22 September 2018
Published also in Business Mirror
THE Philippines should follow the success of other countries in developing strong export clusters centered near hub seaports in a bid to become a major exporting nation.
A policy brief on Philippine seaports and shipping published by The Arangkada Philippines Project (TAPP) cited as an example of a potential cluster in the Philippines the shipbuilding and ship repair based in Subic.
It said there are three shipyards in the area, with proximity to the Clark airport and Subic seaport.
The paper noted that Clark-Subic-Tarlac-Pampanga-Zambales region has other potential clusters, such as mango production in Zambales, which could develop into a robust trading hub, bringing more frequent ship visits into the area.
Aside from Clark-Tarlac-Subic Corridor, the paper cited other ports and airports where the country could build strategic regional clusters, namely, Batangas, Cebu, Coron and Aklan, Davao, Phividec in Cagayan de Oro, Leyte, and Sarangani and General Santos.
While Cebu has many opportunities for clusters in the furniture industry, it pointed out that furniture manufacturers are spread around the city and could be consolidated into a planned area near a new modern port.
“Airport, port and logistics infrastructure in various regional cluster areas should be developed to address the need of each kind of goods and its trade traffic,” it said. “Most important, the cluster by its nature must aim to scale up, to lower costs, produce larger volumes, attract larger ships, and lower costs to become competitive in global markets.”
The paper also underscored the need to provide competitive incentives, including fiscal, which will attract domestic and foreign exporters to locate in selected product clusters.
The paper listed Philippine principal exports that the regional leadership can study to look for potential cluster expansion, including electronic products, other manufactured goods, machinery and transport equipment, woodcrafts and furniture, ignition wiring sets, chemicals, articles of apparel, other mineral products, metal components and coconut oil.
It said Thailand offers a successful model of industrial clustering.

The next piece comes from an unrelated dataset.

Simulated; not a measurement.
{"formula": "CsPrS2", "space_group": "P6_3/mmc", "property": "electronic permittivity and Born charges", "method": {"name": "HSE06 perturbation theory, with the ions held, on the structure from r²SCAN+rVV10", "program": "our DFT code", "known_error": "In our tests of HSE06 on 19 crystals without moments, the electronic permittivity was typically 2% from the measured one, and at worst 35% too low, but no tested crystal had 4f in the core."}, "notes": ["The indices and the reflectance, at normal incidence, hold well below the gap and above the vibrations, and the polarisability is by Clausius and Mossotti's relation. A single permittivity is a mean over directions, and the single index and the reflectance follow from the mean electronic permittivity. The principal indices are listed lowest first, and the birefringence is their spread.", "Tensors have x along a and y in the plane of a and b, and a Born tensor is that of the atom at its site's listed position, with a row for each direction of the field.", "The structure's stability wasn't tested in HSE06.", "The remaining notes are on the crystal's structure and ground state.", "Pr is calculated as trivalent, with its 4f electrons held in the core, so their moment and levels are left out. Its PAW file is pslibrary's, regenerated with an added f projector that was set by agreement with VASP.", "The gap in r²SCAN+rVV10 is usually too narrow, but the 4f levels that are left out, above all Pr's and Tb's, can really lie inside a wide gap, and make the real one narrower still."], "structure": {"cell": {"a": 4.24, "c": 16.103}, "sites": [["Cs", "2c", "1/3", "2/3", 0.25], ["Pr", "2a", 0, 0, 0], ["S", "4f", "1/3", "2/3", 0.5953]], "relaxed_in": "r²SCAN+rVV10", "starting_structure": "a calculated one from the Materials Project"}, "values": {"electronic_permittivity": 4.5, "refractive_index": 2.12, "principal_refractive_indices": [2.025, 2.168, 2.168], "birefringence": 0.144, "reflectance_below_the_gap": 0.129, "electronic_polarisability_Å3_per_formula_unit": 16.1, "electronic_permittivity_tensor": [[4.7, 0, 0], [0, 4.7, 0], [0, 0, 4.1]], "born_charges_e": [{"site": "Cs", "mean": 1.38, "tensor": [[1.05, 0, 0], [0, 1.05, 0], [0, 0, 2.03]]}, {"site": "Pr", "mean": 3.69, "tensor": [[4.42, 0, 0], [0, 4.42, 0], [0, 0, 2.22]]}, {"site": "S", "mean": -2.53, "tensor": [[-2.74, 0, 0], [0, -2.74, 0], [0, 0, -2.12]]}]}, "ground_state": {"method": "r²SCAN+rVV10", "program": "our DFT code", "energy_above_hull_meV_per_atom": 0, "magnetic_order_without_4f_moments": "none"}, "run_times": {"this_property": ["Our DFT code, HSE06 single point (8 atoms, 50 k-points): 37 s on 16 vCPUs (Intel Xeon).", "Our DFT code, HSE06 DFPT permittivity and Born charges with their ground state (8 atoms, 50 k-points, 72-point k-mesh for the field's response in a reduced basis, 200-point k-mesh for the sum of the electric susceptibility, 9-point k-mesh for the exact exchange in that response): 11 min on 32 vCPUs (Intel Xeon).", "Together these used 6.0 vCPU-hours."]}}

“The quality of port infrastructure, port efficiency and hub port connectivity to feeder ports need considerable improvement. The cost to export should be more competitive and excessive fees imposed by foreign shippers should be regulated,” it noted.
The paper further said ports have been an important part of the country’s economic activity.
“Increasing global trade presents immense opportunity for Philippine ports to scale up to become more significant in intra-regional trade. Intra-Asia trade is growing strongly and becoming more important than TransPacific and Asia-Europe shipping,” it added.